Mark G, Tuesday, 2 September 2008 09:21 (fifteen years ago) link

Well, there's so much more to a film than acting - there's the script, there's whether the sets/locations are convincing/appealing, there's the editing, the story pace, etc. etc. I kind of understand how these things are *supposed* to work.

But, human beings being what they are, and responding most obviously to human cues, if everything else in a film is good, but the acting is terrible, it's more likely to seem like the whole film is bad. I think people are more willing to sit through a bad film with good acting, because their imaginations can fill out the rest.

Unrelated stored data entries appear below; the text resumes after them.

Crystal & Space group & Functional & Remark & Result \\
\hline
BaSnBiTaO6 & Cm & r²SCAN+rVV10 & - & mh* (harmonic average over directions) 1.461 m_0 \\
trigonal HgZn2SSe2 & #156 & r²SCAN+D3(BJ)+SOC & - & mh* (harmonic average over directions) 0.185 m_0 \\
monoclinic CaThI4Br2 & #5 & rev-vdW-DF2 & doubtful & mh* (harmonic average over directions) 1.323 m_0 \\
rhombohedral LaHBr2 & #160 & TASK & doubtful & mh* (harmonic average over directions) 3.102 m_0 \\
tetragonal YScV2O8 (yttrium scandium vanadium oxide) & #119 & SCAN & - & mh* (harmonic average over directions) 4.071 m_0 \\
tetragonal Mg2ZnCdS4 (magnesium zinc cadmium sulfide) & #82 & r²SCAN+D3(BJ) & - & mh* (harmonic average over directions) 0.577 m_0 \\
tetragonal CuAgCdSnS4 & #82 & r2SCAN & - & mh* (harmonic average over directions) 0.239 m_0; maximum zone-centre phonon frequency ω_max of the modelled cell 335.2 cm⁻¹; energy of mixing ΔE_mix (reference states: Cu2CdSnS4 and Ag2CdSnS4, both in space group I-42m) -1.461 meV atom⁻¹ \\
Sr2AuP & Fm-3m & LDA & - & mh* (harmonic average over directions) 0.140 m_0; GH 33.32 GPa; VRH Young's modulus 83.69 GPa; elastic stiffness coefficient c11 116.2 GPa; elastic stiffness coefficient c12 27.56 GPa \\
monoclinic Zn2Cd2SeS2Te & #8 & SOGGA & - & mh* (harmonic average over directions) 0.210 m_0 \\
tetragonal Cs2K2OBr2 & #139 & WC & doubtful & mh* (harmonic average over directions) 1.810 m_0 \\
rhombohedral Pb2Cd2S3Se & #166 & LDA & - & mh* (harmonic average over directions) 0.369 m_0 \\
Rb2AuCuS2 & C2/m & PBEsol & doubtful & mh* (harmonic average over directions) 0.421 m_0 \\
monoclinic InSeO3F & #11 & mBEEF & - & mh* (harmonic average over directions) 1.625 m_0 \\
monoclinic LiZrAsO5 & #15 & AM05 & doubtful & mh* (harmonic average over directions) 0.723 m_0 \\
tetragonal Rb2SrMgSb2 (rubidium strontium magnesium antimonide) & #115 & r2SCAN & doubtful & mh* (harmonic average over directions) 2.405 m_0 \\
tetragonal Mg5S4Te & #119 & LDA & - & mh* (harmonic average over directions) 0.599 m_0; GH 16.35 GPa; VRH Young's modulus 44.66 GPa; elastic stiffness coefficient c11 86.49 GPa; elastic stiffness coefficient c12 35.11 GPa \\
rhombohedral Ag2SnGeCl6 & #146 & WC & - & mh* (harmonic average over directions) 1.798 m_0 \\
trigonal CsKSeS & #156 & HLE17 & doubtful & mh* (harmonic average over directions) 4.256 m_0 \\
monoclinic Zn3HgSe4 (zinc mercury selenide) & #8 & AM05+U & - & mh* (harmonic average over directions) 0.203 m_0 \\
tetragonal AgCuAl2Se4 (silver copper aluminum selenide) & #121 & r²SCAN+D3(BJ)-ATM & - & mh* (harmonic average over directions) 0.419 m_0 \\
monoclinic PtS2Cl2 & #12 & LDA (VWN) & doubtful & mh* (harmonic average over directions) 0.481 m_0 \\
Mg2HfGe3O10 & Cm & r2SCAN & - & mh* (harmonic average over directions) 2.487 m_0; maximum zone-centre phonon frequency ω_max of the modelled cell 830.0 cm⁻¹; energy of mixing ΔE_mix (reference states: MgGe2O5 and MgHf2O5, both in space group Cmcm) 32.51 meV atom⁻¹ \\
monoclinic KCP & #9 & LAK & doubtful & mh* (harmonic average over directions) 7.924 m_0 \\
monoclinic Sc4InGaN6 (scandium indium gallium nitride) & #12 & PBEsol & - & mh* (harmonic average over directions) 0.537 m_0; GH 128.1 GPa; VRH Young's modulus 318.2 GPa; Poisson's ratio (Hill) 0.242; longitudinal wave velocity of the polycrystalline aggregate 8.216 km s⁻¹ \\
rhombohedral GaAl2BAs4 & #160 & LDA & - & mh* (harmonic average over directions) 0.151 m_0 \\
orthorhombic NaLi2VS2Se2 & #35 & LDA & doubtful & mh* (harmonic average over directions) 2.638 m_0 \\
cubic RbYRuH6 (rubidium yttrium ruthenium hydride) & #216 & PBEsol & doubtful & mh* (harmonic average over directions) 5.370 m_0 \\
rhombohedral Mg4SSeTe2 & #160 & PBEsol & - & mh* (harmonic average over directions) 0.478 m_0 \\
rhombohedral Ga2Al3P2Sb3 & #160 & r2SCAN & - & mh* (harmonic average over directions) 0.177 m_0 \\
monoclinic Sc2YN3 (scandium yttrium nitride) & #11 & r²SCAN+rVV10 & - & mh* (harmonic average over directions) 0.359 m_0 \\
rhombohedral MgGa2SnO6 (magnesium gallium tin oxide) & #146 & PBEsol & - & mh* (harmonic average over directions) 1.638 m_0; GH 83.56 GPa; VRH Young's modulus 217.4 GPa; elastic stiffness coefficient c11 323.8 GPa; elastic stiffness coefficient c12 147.4 GPa \\
triclinic Li2MgPbSe3S & #1 & N12 & - & mh* (harmonic average over directions) 0.569 m_0 \\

DFT results

Calculations on the (0001) surface of alpha-quartz SiO2 (space group P3221) (7.4 Å film) with HSE06@PBE yield a calculated direct gap Eg,dir of 5.436 eV. Measurements on bulk SiO2 (P42/mnm) find an optical gap of 8.75 eV (single crystal, 290 K, optical absorption threshold).

Calculations on the (001) surface of FePdSi2 (space group P21) (9.3 Å film) with r2SCAN meta-GGA (remark: doubtful: it includes the strain energy of another functional's geometry) yield a surface energy γ of 1.67 J/m^2.

Calculations on In4TeSSe2 (space group Cm) with r²SCAN+D3(BJ) (remark: doubtful: it includes the strain energy of another functional's geometry) yield an E_form of -0.61 eV/atom.

Calculations on wurtzite InSb(11-20) surface (thickness t = 9.4 Å) with DFT (PBEsol) yield a surface energy γ of 0.41 J/m^2.

With DFT (PBEsol), we obtain for a neutral Na vacancy (9-fold site) in hexagonal Na3Bi (space group P63/mmc) (24-atom cell) (remark: doubtful: the moment doesn't fit the electron count, so bands are partly filled on this k-mesh) a total spin magnetic moment of the cell of 0.554 μB and a maximum spin magnetic moment on a single atom of 0.047 μB.

Calculations on Pb substituting for Al (site 2 of 4) in Al8As7Sb (space group C2) (1 in 16) with DFT (PBEsol) (remark: doubtful: the moment doesn't fit the electron count, so bands are partly filled on this k-mesh) yield a total spin magnetic moment of the cell of 0.666 μB and a maximum spin magnetic moment on a single atom of 0.063 μB.

Calculations on the (110) surface of CaC2-I (space group I4/mmm) (16.2 Å film) with LAK yield an ionization potential (IP) of 5.25 eV.

Calculations on a 2D form of TiS3 with r2SCAN meta-GGA yield an ionization potential (IP) of 5.57 eV.

Calculations on the (101) surface of MgTaNbO6 (space group P-421m) (8.4 Å film) with HSE06 hybrid DFT yield an electron affinity of 4.63 eV.

Calculations on the (110) surface of NiAg2Al3 (space group P4/mmm) (4.2 Å film) with r2SCAN meta-GGA (remark: doubtful) yield a mean density of states in a window of roughly ±0.2 eV centred on EF of 0.276 states/eV per atom.

With PBEsol+U, we obtain for CsRbKCrF6 (space group F-43m) a bulk elastic modulus of 41 GPa.

Calculations on the (100) surface of Na3VO4 (space group I-42m) (12.5 Å film) with DFT (PBE) (remark: doubtful: it includes the strain energy of another functional's geometry) yield a surface energy γ of 0.78 J/m^2.

Calculations on a 2D form of InTe (space group R3m) (3 layers thick) with PBE+D3(BJ) yield a hole effective mass (harmonic mean over directions) of 0.881 m0.

With MACE-MPA-0 (machine-learned potential), we obtain for MnP-type WP(100) surface (thickness t = 8.5 Å) a surface energy γ of 2.36 J/m^2.

Calculations on a neutral Sn vacancy defect (Vac_{Sn}) in SnSi5C6 (space group P3m1) (48-atom supercell) with HSE06 hybrid DFT (remark: doubtful: the moment doesn't fit the electron count, so bands are partly filled on this k-mesh) yield a calculated HOMO-LUMO gap of 0.000 eV, a total spin magnetic moment of the cell of 1.5 μB and a maximum spin magnetic moment on a single atom of 0.379 μB.

With HSE06@PBE, we obtain for a 2D form of ordered GaTe0.5Se0.5 (space group P3m1) (1L) a calculated direct gap Eg,dir of 1.927 eV. When GaTe0.5Se0.5 (alloy, monoclinic, C2/m) is measured, the band gap is 1.8 eV (nanostructure, photoluminescence).

Calculations on TiSi3O8 (space group P3m1) with DFT (PBEsol) yield a V/N of 18.7 Å³ per atom.

Calculations on GaAl5N6 (space group Cm) with DFT (PBE) yield a calculated max. energy gap near EF of 4.047 eV and a calculated HOMO-LUMO gap of 4.047 eV.

With DFT (PBEsol), we obtain for rhombohedral LaGaO3 an E_form of -2.81 eV/atom.

With DFT (PBEsol), we obtain for Ga replacing Zn (Ga_{Zn}) (site 3 of 3) in ordered Mg0.5Zn0.5O (space group P3m1) (16.7% Ga substitution) a unit-cell edge length a of 3.287 Å, a length of lattice vector c of 15.40 Å, a mean dopant-site bond length (CN = 4) of 1.975 Å and a change in cell volume per atom of 1.267 %.

Calculations on the (010) surface of Al2GeSiO7 (space group Cm) (11.8 Å film) with r2SCAN meta-GGA (remark: doubtful: it includes the strain energy of another functional's geometry) yield a surface energy γ of 1.89 J/m^2.

With HSE06 hybrid DFT, we obtain for a 2D form of r-BN (3 layers thick) a calculated VBM–CBM gap of 5.60 eV. In experiments on BN (R3m), the optical gap is 6.15 eV (film, 1 layer, 4 K, deep-UV reflectance contrast).

With DFT-LDA, we obtain for ordered Ga0.25Al0.75N(010) surface (space group Cm) (thickness t = 7.8 Å) (remark: doubtful: it includes the strain energy of another functional's geometry) a surface energy γ of 2.40 J/m^2.

Calculations on ordered Ga0.25Al0.75P (space group Cc) with r2SCAN meta-GGA yield a unit-cell edge length a of 13.39 Å, a b-axis lattice constant of 7.732 Å, a length of lattice vector c of 6.697 Å, a ρ_calc of 2.789 g/cm^3, a ⟨dNN⟩ of 2.367 Å and a β angle of the conventional unit cell of 109.5 °.

With PBE+D3(BJ), we obtain for a neutral Nb vacancy defect (Va_{Nb}) (site 3 of 3) in Nb3VSe8 (space group P3m1) (relative to the pure elements, supercell of 36 atoms) a formation energy E_f of 4.60 eV.

With SCAN, we obtain for P substituting for O (site 1 of 2) in Mg2GeO4 (space group P-3m1) (1 in 16) a calculated HOMO-LUMO gap of 0.815 eV.

Calculations on NaSnBi2 (space group P4/mmm) with revTPSS yield a V/N of 28.4 Å³ per atom.

With DFT (PBEsol), we obtain for F substituting for O in PdCoOS (space group R3m) (1 in 7) a mean density of states in a window of roughly ±0.4 eV centred on EF of 0.462 states/eV per atom.

Calculations on SrCdZnAs2(11-20) surface (space group P3m1) (thickness t = 4.3 Å) with DFT (PBE) yield an electron affinity of 3.22 eV.

With r2SCAN meta-GGA, we obtain for vanadium replacing Zr in ordered Hf0.25Zr0.75C (space group Pm-3m) (1-in-12 replacement) a unit-cell edge length a of 4.663 Å, a mean dopant-site bond length (CN = 6) of 2.250 Å and a change in cell volume per atom of -1.984 %.

With PBE+D3(BJ), we obtain for a 2D form of beta-V2O5 (2 layers thick) (remark: doubtful) a hole effective mass (harmonic mean over directions) of 3.196 m0.

Calculations on a 2D form of HfZrS2Te2 (space group Pm) (2 layers thick) with DFT-LDA yield a work function of 4.99 eV.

While good film/bad acting is quite hard to filter out - UNLESS (as in the case of Rude Boy) the actor is not the bit that is the hook of the film - no one watched Rude Boy to watch him act, they watched the film to enter the world of The Clash. And it was fairly effective on that score.

There was so much more wrong with Factory Girl than just Sienna Miller's lack of acting ability. But the film I saw lsat night, oh god, I can't even remember the name of it. It was about Beatrix Potter. It was a really stupid film in a lot of ways - especially the sub-Disney animation bits - but the actors managed to pull it together and make the whole thing seem charming rather than crap.

Um. I know nothing about film, really. It confuses me in general. I'm really floundering in trying to describe it.

Masonic Boom, Tuesday, 2 September 2008 09:21 (fifteen years ago) link

yes, ok, Mark G, you're right.

I now have to disappoint all my customers by telling them that no development got done on their sites yesterday coz it was the somewhat ironically named Labor Day (it is also coz all of Greece goes on holiday at once, but I'm not telling them that).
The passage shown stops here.